There is intense interest in security, and talks about security. Equally important are issues of how to improve people's livelihoods and basic services such as water, roads, electricity, justice and the rule of law. These issues will determine how Afghan people react to the changing political and security landscape.

Despite the gloom and doom news, Afghanistan has thrown up many positives. More than 2 million children, including girls, regularly attend school. Connectivity has improved with more than 14 million cell phone users. Budgetary systems are improving at the national and municipal levels, which will ensure better accountability and delivery of public services. Yet huge challenges remain.

Afghan security lies in development

Challenge one: Efforts to improve the infrastructure and functions of local governments must be accelerated. In the decade between the two Bonn conferences on Afghanistan, much was done to build national institutions in the country. When it came to building local governments, however, donor impatience led to short cuts.

Each donor selected a province to set up its own provincial reconstruction team (PRT) and deliver assistance. The hard slog to build effective local governments seemed time consuming and difficult, and not sufficiently visible to legislatures and people back home. Setting up a PRT with visible results - even if it meant undermining local government capacity - was much easier.

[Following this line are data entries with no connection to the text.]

Relaxed structures from a DFT study of these cases:
- the reaction O-H* + MoCl5 → O-MoCl4* + HCl at a full inhibitor layer of ethanol (bound by EtOH + OH* → C2H5O* + H2O; 3.4 per nm²), less one molecule per cell, on amorphous SiO2 with 4.1 OH per nm²
- MoCl5 adsorbed on a full inhibitor layer of ethanol (bound by EtOH + OH* → C2H5O* + H2O; 3.4 per nm²), less one molecule per cell, on amorphous SiO2 with 4.1 OH per nm²
- the reaction [C2H5O]* + MoCl5 → Cl* + [C2H5O]MoCl4 at a full inhibitor layer of ethanol (bound by EtOH + OH* → C2H5O* + H2O; 3.4 per nm²), less one molecule per cell, on amorphous SiO2 with 4.1 OH per nm²
- the reaction O-H* + MoCl5 → O-MoCl4* + HCl at a full inhibitor layer of ethanol (bound by EtOH + OH* → C2H5O* + H2O; 3.4 per nm²) on amorphous SiO2 with 4.1 OH per nm²
- the reaction [C2H5O]* + MoCl5 → Cl* + [C2H5O]MoCl4 at a full inhibitor layer of ethanol (bound by EtOH + OH* → C2H5O* + H2O; 3.4 per nm²) on amorphous SiO2 with 4.1 OH per nm²
- MoCl5 adsorbed on a full inhibitor layer of ethanol (bound by EtOH + OH* → C2H5O* + H2O; 3.4 per nm²) on amorphous SiO2 with 4.1 OH per nm²

They can include metastable forms and reference structures, such as a clean host or a free molecule. Learned potentials proposed many of the starting structures, and made any amorphous part.

A slab (C8Cl5H28MoO60Si29, net moment 1 μB), relaxed in r2SCAN+rVV10 with the first 34 atoms held:
131
Lattice="12.0481 0 0 -0.1842 12.0409 0 0 0 27.5" pbc="T T F"
H 6.495 8.504 6
H 1.397 2.37 6.221
H 5.891 4.253 6.189
H 11.44 11.547 6.235
O 0.269 11.591 6.618
O 0.771 2.226 6.933
O 8.161 3.645 7.092
H 10.633 4.226 7.212
Si 6.606 3.958 7.436
Si 6.571 8.685 7.449
Si 0.771 0.764 7.654
O 7.192 10.182 7.743
H 2.94 4.14 7.884
Si 9.444 3.98 8.027
O 5.941 2.668 8.148
O 7.549 7.546 8.092
O 5.076 8.57 8.086
O 2.237 0.405 8.21
O 6.488 5.182 8.481
O 9.145 0.083 8.704
O 11.695 0.874 8.784
O 9.067 5.368 8.81
O 3.884 10.753 8.875
O 9.703 2.679 8.951
Si 7.654 6.183 8.968
Si 7.948 10.878 9
Si 3.326 0.06 9.347
Si 10.2 1.178 9.301
Si 4.285 9.267 9.312
O 8.806 9.659 9.647
O 2.968 8.441 9.835
O 6.863 11.426 10.101
O 5.329 9.28 10.562
O 2.308 11.819 10.685
Si 3.017 4.296 9.33
O 3.015 5.892 9.463
O 4.466 1.165 9.657
Si 5.361 2.513 9.66
O 4.385 3.747 9.989
O 1.809 3.597 10.156
O 7.31 6.453 10.518
Si 2.856 7.022 10.573
O 6.541 2.611 10.771
O 10.353 1.104 10.902
Si 9.182 9.476 11.22
O 1.411 6.795 11.28
O 11.733 3.298 11.548
O 10.665 10.015 11.506
O 4.136 7.031 11.582
O 9.036 3.188 11.738
Si 1.302 3.318 11.671
O 9.012 7.96 11.735
Si 7.096 11.495 11.717
Si 10.448 2.389 11.893
Si 4.982 8.394 11.916
Si 7.602 2.449 11.984
Si 7.681 7.059 11.96
Si 2.004 0.284 12.139
O 7.953 0.872 12.068
O 8.152 10.348 12.095
O 1.948 1.92 12.219
O 0.32 11.807 12.375
O 6.415 7.939 12.514
O 1.706 4.582 12.646
Si 1.18 6.129 12.744
O 5.851 11.329 12.737
Si 11.391 10.615 12.814
O 4.004 9.241 12.883
O 8.01 5.905 13.025
O 2.754 11.609 13.256
O 10.722 1.844 13.383
O 11.723 6.143 13.356
O 0.19 9.367 13.401
O 7.066 2.856 13.451
O 1.943 7.197 13.724
O 10.307 11.278 13.857
Si 3.385 10.283 13.961
Si 10.189 0.739 14.416
Si 1.144 8.482 14.369
Si 5.943 11.39 14.398
H 5.623 6.617 14.548
H 8.045 8.824 14.509
Si 8.518 5.715 14.554
O 9.164 4.227 14.734
Si 7.305 2.008 14.845
H 5.715 4.864 14.796
O 6.15 0.881 14.862
O 8.719 1.17 14.857
Si 11.286 6.496 14.908
O 9.702 6.79 14.908
O 2.283 9.503 14.882
O 4.572 10.728 14.943
O 7.238 10.644 14.971
H 9.98 4.203 15.262
C 5.893 5.835 15.265
C 7.459 9.275 15.314
O 0.113 7.786 15.427
H 6.501 8.747 15.377
H 1.485 4.822 15.535
O 7.296 5.966 15.575
O 11.511 5.213 15.87
Cl 11.443 0.919 16.053
O 7.039 2.919 16.136
H 7.669 3.619 16.329
C 0.726 4.665 16.311
H 4.032 5.914 16.31
H 0.568 3.591 16.413
C 5.099 5.972 16.538
H 9.164 9.712 16.539
C 8.203 9.2 16.625
H 8.381 8.156 16.885
H 5.297 6.932 17.017
H 11.602 10.322 17.087
H 5.349 5.172 17.235
H 7.633 9.678 17.422
H 1.329 6.342 17.525
C 1.146 5.271 17.627
H 2.064 4.793 17.974
Cl 8.139 0.478 18.15
Cl 9.957 3.164 18.053
C 11.741 10.489 18.159
H 0.635 11.029 18.317
H 0.373 5.108 18.378
H 0.409 8.533 18.584
O 10.707 11.363 18.591
Mo 10.293 1.009 18.8
H 10.708 8.706 18.779
C 11.668 9.198 18.938
Cl 0.485 1.629 19.215
H 11.809 9.375 20.003
Cl 9.727 1.155 20.958

A slab (C6ClH23O59Si29), relaxed in r2SCAN+rVV10 with the first 34 atoms held:
118
Lattice="12.0481 0 0 -0.1842 12.0409 0 0 0 27.5" pbc="T T F"
H 6.495 8.504 6
H 1.397 2.37 6.221
H 5.891 4.253 6.189
H 11.44 11.547 6.235
O 0.269 11.591 6.618
O 0.771 2.226 6.933
O 8.161 3.645 7.092
H 10.633 4.226 7.212
Si 6.606 3.958 7.436
Si 6.571 8.685 7.449
Si 0.771 0.764 7.654
O 7.192 10.182 7.743
H 2.94 4.14 7.884
Si 9.444 3.98 8.027
O 5.941 2.668 8.148
O 7.549 7.546 8.092
O 5.076 8.57 8.086
O 2.237 0.405 8.21
O 6.488 5.182 8.481
O 9.145 0.083 8.704
O 11.695 0.874 8.784
O 9.067 5.368 8.81
O 3.884 10.753 8.875
O 9.703 2.679 8.951
Si 7.654 6.183 8.968
Si 7.948 10.878 9
Si 3.326 0.06 9.347
Si 10.2 1.178 9.301
Si 4.285 9.267 9.312
O 8.806 9.659 9.647
O 2.968 8.441 9.835
O 6.863 11.426 10.101
O 5.329 9.28 10.562
O 2.308 11.819 10.685
Si 3.014 4.295 9.329
O 3.018 5.891 9.457
O 4.468 1.164 9.657
Si 5.36 2.513 9.66
O 4.38 3.744 9.989
O 1.803 3.599 10.155
O 7.309 6.455 10.517
Si 2.856 7.02 10.567
O 6.537 2.619 10.773
O 10.347 1.096 10.902
Si 9.184 9.482 11.222
O 1.407 6.794 11.267
O 10.662 10.022 11.514
O 11.728 3.283 11.552
O 4.135 7.028 11.579
O 9.036 3.177 11.743
Si 1.296 3.313 11.669
O 9.013 7.963 11.736
Si 7.092 11.493 11.718
Si 10.446 2.371 11.91
Si 4.978 8.393 11.913
Si 7.598 2.449 11.985
Si 7.68 7.067 11.955
Si 2.003 0.283 12.139
O 7.938 0.872 12.068
O 8.148 10.348 12.097
O 1.953 1.92 12.218
O 0.321 11.805 12.373
O 6.412 7.939 12.513
O 1.693 4.582 12.642
Si 1.168 6.13 12.728
O 5.847 11.321 12.738
Si 11.391 10.619 12.826
O 4.001 9.237 12.881
O 8.001 5.91 13.022
O 11.704 6.151 13.327
O 2.753 11.605 13.256
O 10.729 1.829 13.396
O 0.19 9.362 13.396
O 7.06 2.859 13.455
O 1.933 7.19 13.714
O 10.323 11.277 13.88
Si 3.378 10.276 13.96
Si 1.135 8.476 14.367
Si 5.939 11.381 14.397
Si 10.212 0.737 14.462
Si 8.562 5.622 14.509
H 5.81 6.654 14.545
O 9.271 4.162 14.587
H 8.128 8.84 14.559
H 5.599 4.906 14.712
O 8.707 1.136 14.835
Si 7.314 1.996 14.839
O 6.156 0.868 14.873
Si 11.286 6.478 14.89
O 9.692 6.729 14.928
O 2.282 9.489 14.879
O 4.566 10.722 14.942
O 7.226 10.624 14.978
H 10.087 4.123 15.112
C 5.927 5.812 15.23
H 6.483 8.701 15.209
C 7.429 9.247 15.295
O 0.103 7.764 15.415
H 1.568 5.04 15.462
O 7.327 5.671 15.563
O 11.562 5.175 15.821
Cl 11.352 0.929 16.144
O 7.102 2.899 16.146
H 0.78 3.602 16.112
H 7.368 3.828 16.124
C 0.825 4.689 16.186
H 4.087 6.157 16.256
C 5.144 6.031 16.499
C 7.992 9.132 16.691
H 8.933 9.677 16.767
H 8.177 8.084 16.931
H 5.487 6.928 17.017
H 5.247 5.178 17.17
H 7.293 9.543 17.421
C 1.182 5.136 17.582
H 1.24 6.223 17.64
H 2.15 4.721 17.868
H 0.434 4.788 18.295

Relaxed structures: BaCaCdAsBi

Films of BaCaCdAsBi with (100) faces were cut to different thicknesses. Each has the bulk's composition, and bare surfaces. Indices refer to the conventional cell of the ordered crystal (Cmc21). The in-plane lattice was held at the bulk's, and all atoms relaxed.

The (100) surface of BaCaCdAsBi (Cmc21), 4.6 Å film, relaxed in r2SCAN (VASP):
20
Lattice="7.329 0 0 0 18.8105 0 0 0 15.2827" pbc="T T F"
Ca 1.283 8.006 4.356
Ca 4.948 10.805 4.356
As 3.752 8.448 5.426
As 0.087 10.363 5.426
Bi 0.013 5.494 5.784
Bi 3.677 13.317 5.784
Cd 6.195 8.11 6.239
Cd 2.53 10.7 6.239
Ba 3.734 5.346 6.294
Ba 0.07 13.465 6.294
Cd 2.53 1.295 9.044
Ba 0.07 4.06 8.989
Ba 3.734 14.751 8.989
Cd 6.195 17.516 9.044
Bi 3.677 3.911 9.499
Bi 0.013 14.899 9.499
As 0.087 0.957 9.856
As 3.752 17.853 9.856
Ca 4.948 1.399 10.926
Ca 1.283 17.411 10.926

The (100) surface of BaCaCdAsBi (Cmc21), 4.6 Å film, relaxed in PBEsol (Quantum ESPRESSO):
20
Lattice="7.2183 0 0 0 18.5683 0 0 0 15.2827" pbc="T T F"
Ca 1.263 7.921 4.409
Ca 4.872 10.648 4.409
As 3.682 8.339 5.533
As 0.073 10.23 5.533
Bi 0.019 5.392 5.779
Bi 3.628 13.176 5.779
Ba 3.678 5.257 6.308
Cd 6.109 7.978 6.303
Cd 2.5 10.59 6.303
Ba 0.069 13.311 6.308
Cd 2.5 1.306 8.98
Ba 0.069 4.027 8.974
Ba 3.678 14.541 8.974
Cd 6.109 17.262 8.98
Bi 3.628 3.892 9.504
Bi 0.019 14.677 9.504
As 0.073 0.946 9.749
As 3.682 17.623 9.749
Ca 4.872 1.364 10.874
Ca 1.263 17.205 10.874

The (100) surface of BaCaCdAsBi (Cmc21), 6.8 Å film, relaxed in r2SCAN (VASP):
30
Lattice="7.329 0 0 0 18.8105 0 0 0 17.5655" pbc="T T F"
Bi 7.222 6.835 5.959
Bi 3.558 11.975 5.959
Cd 2.412 1.249 6.542
Ba 3.564 5.746 6.466
Ba 7.229 13.065 6.466
Cd 6.076 17.562 6.542
As 7.13 1.134 6.595
As 3.465 17.677 6.595
Ca 1.731 9.392 6.927
Ca 5.396 9.419 6.927
Ca 4.965 0.549 8.783
Bi 3.465 3.279 8.783
Ba 7.275 3.445 8.783
Cd 7.179 7.122 8.783
As 3.58 8.065 8.783
As 7.244 10.745 8.783
Cd 3.514 11.688 8.783
Ba 3.61 15.365 8.783
Bi 7.13 15.531 8.783
Ca 1.3 18.262 8.783
Ca 1.731 9.392 10.638
Ca 5.396 9.419 10.638
As 7.13 1.134 10.971
Cd 2.412 1.249 11.023
Cd 6.076 17.562 11.023
As 3.465 17.677 10.971
Ba 3.564 5.746 11.1
Ba 7.229 13.065 11.1
Bi 7.222 6.835 11.607
Bi 3.558 11.975 11.607

The (100) surface of BaCaCdAsBi (Cmc21), 6.8 Å film, relaxed in PBEsol (Quantum ESPRESSO):
30
Lattice="7.2183 0 0 0 18.5683 0 0 0 17.5655" pbc="T T F"
Bi 6.982 6.722 5.996
Bi 3.373 11.847 5.996
Ba 3.523 5.659 6.453
Ba 7.133 12.91 6.453
As 7.137 1.121 6.601
Cd 2.523 1.275 6.585
Cd 6.132 17.293 6.585
As 3.528 17.447 6.601
Ca 1.62 9.156 6.934
Ca 5.229 9.412 6.934
Ca 5.03 0.518 8.783
Bi 3.553 3.239 8.783
Ba 0.061 3.429 8.783
Cd 6.517 7.016 8.783
As 3.565 7.927 8.783
As 7.174 10.642 8.783
Cd 2.908 11.552 8.783
Ba 3.67 15.14 8.783
Bi 7.162 15.33 8.783
Ca 1.421 18.051 8.783
Ca 1.62 9.156 10.632
Ca 5.229 9.412 10.632
As 7.137 1.121 10.964
Cd 2.523 1.275 10.98
Cd 6.132 17.293 10.98
As 3.528 17.447 10.964
Ba 3.523 5.659 11.113
Ba 7.133 12.91 11.113
Bi 6.982 6.722 11.57
Bi 3.373 11.847 11.57

The (100) surface of BaCaCdAsBi (Cmc21), 9.1 Å film, relaxed in r2SCAN (VASP):
40
Lattice="7.329 0 0 0 18.8105 0 0 0 19.8482" pbc="T T F"
Bi 7.061 6.786 6.074
Bi 3.397 12.025 6.074
Ba 3.566 5.888 6.437
Ba 7.231 12.923 6.437
Cd 2.562 1.306 6.654
Cd 6.226 17.504 6.654
As 7.28 1.067 6.792
As 3.615 17.743 6.792
Ca 1.628 9.206 6.964
Ca 5.292 9.605 6.964
Ba 0.069 3.688 8.459
Ba 3.733 15.123 8.459
Bi 3.672 3.333 8.578
Bi 0.008 15.477 8.578
Cd 6.304 7.276 8.845
As 3.638 8.184 8.823
As 7.303 10.627 8.823
Cd 2.64 11.534 8.845
Ca 5.167 0.525 8.926
Ca 1.503 18.285 8.926
Ca 1.503 8.88 10.923
Ca 5.167 9.931 10.923
As 7.303 1.221 11.026
Cd 2.64 2.129 11.003
Cd 6.304 16.681 11.003
As 3.638 17.589 11.026
Bi 0.008 6.072 11.27
Bi 3.672 12.739 11.27
Ba 3.733 5.717 11.389
Ba 0.069 13.093 11.389
Ca 5.292 0.199 12.884
Ca 1.628 18.611 12.884
As 3.615 8.338 13.057
As 7.28 10.472 13.057
Cd 6.226 8.099 13.194
Cd 2.562 10.712 13.194
Ba 7.231 3.518 13.412
Ba 3.566 15.293 13.412
Bi 3.397 2.62 13.774
Bi 7.061 16.191 13.774

The (100) surface of BaCaCdAsBi (Cmc21), 9.1 Å film, relaxed in PBEsol (Quantum ESPRESSO):
40
Lattice="7.2183 0 0 0 18.5683 0 0 0 19.8482" pbc="T T F"
Bi 6.944 6.67 6.102
Bi 3.335 11.898 6.102
Ba 3.501 5.823 6.507
Ba 7.11 12.745 6.507
Cd 2.53 1.326 6.707
Cd 6.139 17.242 6.707
As 7.15 1.06 6.809
As 3.541 17.508 6.809
Ca 1.586 9.093 6.925
Ca 5.195 9.475 6.925
Ba 0.074 3.658 8.477
Ba 3.683 14.91 8.477
Bi 3.63 3.302 8.623
Bi 0.021 15.267 8.623
As 3.565 8.132 8.829
As 7.174 10.437 8.829
Ca 5.09 0.513 8.924
Cd 6.26 7.3 8.852
Cd 2.651 11.268 8.852
Ca 1.48 18.055 8.924
Ca 1.48 8.771 10.924
Ca 5.09 9.797 10.924
As 7.174 1.153 11.019
Cd 2.651 1.984 10.996
Cd 6.26 16.585 10.996
As 3.565 17.416 11.019
Bi 0.021 5.983 11.226
Bi 3.63 12.586 11.226
Ba 3.683 5.626 11.371
Ba 0.074 12.942 11.371
Ca 5.195 0.191 12.923
Ca 1.586 18.377 12.923
As 3.541 8.224 13.039
As 7.15 10.344 13.039
Cd 6.139 7.958 13.141
Cd 2.53 10.61 13.141
Ba 7.11 3.461 13.341
Ba 3.501 15.108 13.341
Bi 3.335 2.614 13.746
Bi 6.944 15.954 13.746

Now as US-led NATO troops withdraw from the Afghanistan we're dealing with the same issue - which was avoided by setting up PRTs - namely, the rebuilding of local government infrastructure without which delivery of services is not possible.

Challenge two: The fear of a sharp drop in aid after 2014 deserves special attention. But even current levels of promised assistance are not flowing through. A mutual accountability pact made in Tokyo pledged about $4 billion a year in assistance to Afghanistan, but less than 50 percent of that has been delivered.

Part of the problem is lack of expertise at the local level to efficiently use this assistance, which will require a buildup of local government. A related issue is that the excess of experienced personnel in key ministries and departments - built up by offering high salaries to attract and retain talent - has created a parallel civil service. The challenge is how to dismantle this parallel structure to create a sustainable Afghan-led civil service, while retaining talented people.

Challenge three: There is a need to create employment for a young and rapidly growing population - especially people between the ages of 18 to 25. A majority of Afghanistan's population depends on agriculture, and revitalizing agricultural growth remains the largest source of job creation and improving livelihoods.